One Question for Jim Morin / by Anne Kreamer

Jim Morin, whose work is distributed by Morintoons Syndicate, won the Pulitzer Prize for editorial cartooning in 1996 and shared the Pulitzer with other members of the Miami Herald editorial board in 1983. He was a Pulitzer finalist in 1977 and 1990.

Q:What's the most significant risk you've taken professionally?

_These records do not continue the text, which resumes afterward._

Crystal	Space group	Theory	Remark	Theoretical bandgap energy [eV]	experiment
Sn4As3	R3m, No. 160	r2SCAN+rVV10	-	0.0	Sn4As3 (laitakarite type, R-3m): band gap 0 eV (a metal, no gap)
PbGa2O4	Ama2, No. 40	HSE06	-	4.8	-
ZnGe(PO4)2	P3221, No. 154	HSE06	-	5.7	-
Er2Ir3Sn5	Cmc21, No. 36	r2SCAN	4f levels left out	0.0	-
YCr(BO3)2	R-3, No. 148	HSE06	-	5.2	-
Mg4TeSe3	R3m, No. 160	an optimally tuned hybrid with spin-orbit coupling	-	3.1	-
Y4AsTe3	Cmmm	r2SCAN+rVV10	-	0.0	-
BaMg2UN4	Fmm2, No. 42	HSE06	-	2.4	-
r2SCAN+rVV10 run on C24H18Cl4Mn2N12 in P-1, triclinic finished: TMF = 7.9 K, TCW = -9.7 K
r2SCAN run on Pd3Pt4Cu in C2/m finished: formation energy from the elements = -0.1 eV per atom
Calculated properties

| compound | space group | case | method | volume [Å³ per atom] |
|---|---|---|---|---|
| Cu₂Lu₂S₃Se₃Sr₂ | No. 8 | - | PET-OMAD-S (machine-learned potential) | 21.7 |
| Y₄ZnAl₃ intermetallic | No. 123 | - | DFT (PBEsol) | 22.5 |
| silver zinc vanadium oxide (AgZnVO₄) | No. 82 | -0.8% biaxial strain in the (100) plane | DFT (PBEsol) | 14.9 |
| magnesium silver chloride (MgAgCl₃) | No. 162 | +1.2% biaxial strain in the (11-20) plane | PET-MAD-S 1.6 (machine-learned potential) | 24.1 |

Computed values

[DFT-PBEsol] GaScAl2B2N6 in Cm (remark: doubtful: it includes the strain energy of another functional's geometry): mixing energy relative to GaAl3B2N6 and GaSc3B2N6 in the Cm structure = 35.33 meV per atom
[PET-OMAD-S (machine-learned potential)] GaSc2AlB2N6 in Cm, monoclinic (remark: doubtful: the cell and its end members may not have kept one structure): mixing energy relative to GaAl3B2N6 and GaSc3B2N6 in the Cm structure = -63.06 meV per atom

First-principles data

* tetragonal PrMo$_2$Si$_2$C (P4/mmm), -2.25% biaxial strain in the (001) plane: r2SCAN unit-cell parameter a 4.129 Å, unit-cell parameter c 5.522 Å, ρ 7.073 g/cm^3, mean nearest-neighbour (NN) spacing 2.297 Å, minimum distance from Mo to its nearest neighbors 2.065 Å, longest Mo bond length in the first coordination shell 2.065 Å [observed: unstrained PrMo2Si2C (P4/mmm): a = 4.214, c = 5.409 Å (295 K, diffraction)]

Simulation summary

Formula  Space group  Method  Largest spin moment within a sphere [μB]
Cr₃Pd₁₂Au  P4/mmm  r2SCAN  3.44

Simulation summary

LaYCu2O2S2 (space group P4mm) by DFT (r2SCAN) => mass-specific isochoric heat capacity at 298 K 0.393 kJ/(kg K)
Dy2O3 (space group Ia-3) by DFT (r2SCAN) => mass-specific isochoric heat capacity at 298 K 0.272 kJ/(kg K)
copper scandium sulfide (CuScS2) (space group C2/m) by DFT (r2SCAN) => mass-specific isochoric heat capacity at 298 K 0.525 kJ/(kg K)
SnGe3S4 (space group Pm) by r2SCAN+rVV10 => mass-specific isochoric heat capacity at 298 K 0.400 kJ/(kg K)
yttrium silver scandium oxide (YAg2ScO4) (space group P-3m1) by DFT (r2SCAN) => mass-specific isochoric heat capacity at 298 K 0.397 kJ/(kg K)
T′-Nd2CuO4 (space group I4/mmm) by DFT (r2SCAN) => mass-specific isochoric heat capacity at 298 K 0.349 kJ/(kg K)
GaPSe2S2 (space group P1) by r2SCAN+rVV10 => mass-specific isochoric heat capacity at 298 K 0.408 kJ/(kg K)
BaZn2As2 (space group P-3m1) by DFT (r2SCAN) => mass-specific isochoric heat capacity at 298 K 0.288 kJ/(kg K)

Crystal	Space group	System	Functional	Formation energy [eV]
Cd$_{2}$ZnSe$_{2}$Te	Cm	neutral Se monovacancy (VSe) (next to 2 Cd and 2 Zn), 36 atoms per supercell, pure elements as reference	SevenNet-l3i5+D3(BJ) (machine-learned potential)	2.7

formula  space group  case  method  remark  result
single Mo adatom on free-standing pristine graphene  -  -  r2SCAN+rVV10  this method missed its lab check  E_ads at the most favorable site, referenced to the isolated atom, positive for binding 0.30 eV; relative energy of the permeation transition state (reference: isolated atom) 7.02 eV; adsorption energy at the most stable site relative to bulk Mo, negative if more stable than the bulk 5.70 eV; transition-state energy of through-layer migration, bulk molybdenum as reference 13.02 eV
one Co atom on defect-free freestanding single-layer 1H-NbS₂  -  -  r2SCAN+rVV10 on rev-vdW-DF2 geometries  this method missed its lab check; noisy, as this method makes the sheet falsely magnetic  E_ads at the most favorable site, referenced to the isolated atom, positive for binding 3.96 eV; relative energy of the permeation transition state (reference: isolated atom) -1.51 eV
cubic copper  Fm3̄m  substitutional Si-Cl pair (both on Cu sites), 108-site cell, d_pair = 4.53 Å, site-to-site distance 4.37 Å, 2 host neighbors in common  RPBE on rescaled r2SCAN geometries  the same calculation in r2SCAN missed its lab check on indium's pairs in Cu and Ag  binding energy of the complex (positive if association is favoured) -0.023 eV
one Cu atom on free-standing monolayer h-BN with a single B vacancy  -  -  RPBE on r2SCAN+rVV10 geometries  the same calculation in r2SCAN+rVV10 missed its lab check  E_ads at the most favorable site, referenced to the isolated atom, positive for binding 5.50 eV; relative energy of the permeation transition state (reference: isolated atom) -4.93 eV; ΔE at the most stable site, relative to an adatom on the defect-free sheet -5.62 eV; energy of the penetration transition state referenced to the adatom on the pristine sheet -5.04 eV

Jim: The most significant risk I've taken was dedicating myself to the profession I chose in the first place. Editorial cartooning is a specialized field in many respects. Your drawing involves caricature, usually one that is negative or highly critical of its subject - not the kind of depiction that would make you popular at parties or county fairs. Your drawings ideally communicate strong, often controversial opinions as opposed to the safe illustration desired by newspaper and magazine editors. What other profession requires such skills? Putting "political cartoonist" on a resume hardly seems relevant for any other employable position. Those that do pursue this path walk on a high wire above a very small safety net. With the precarious state of the print journalism business I've worked to make that net a tad bigger by producing animated editorial cartoons for the Herald's online pages as a sort of insurance in the event journalism shifts its platform from paper to computer screen. Regardless, the employment security risks of drawing cartoons for a living are not a laughing matter.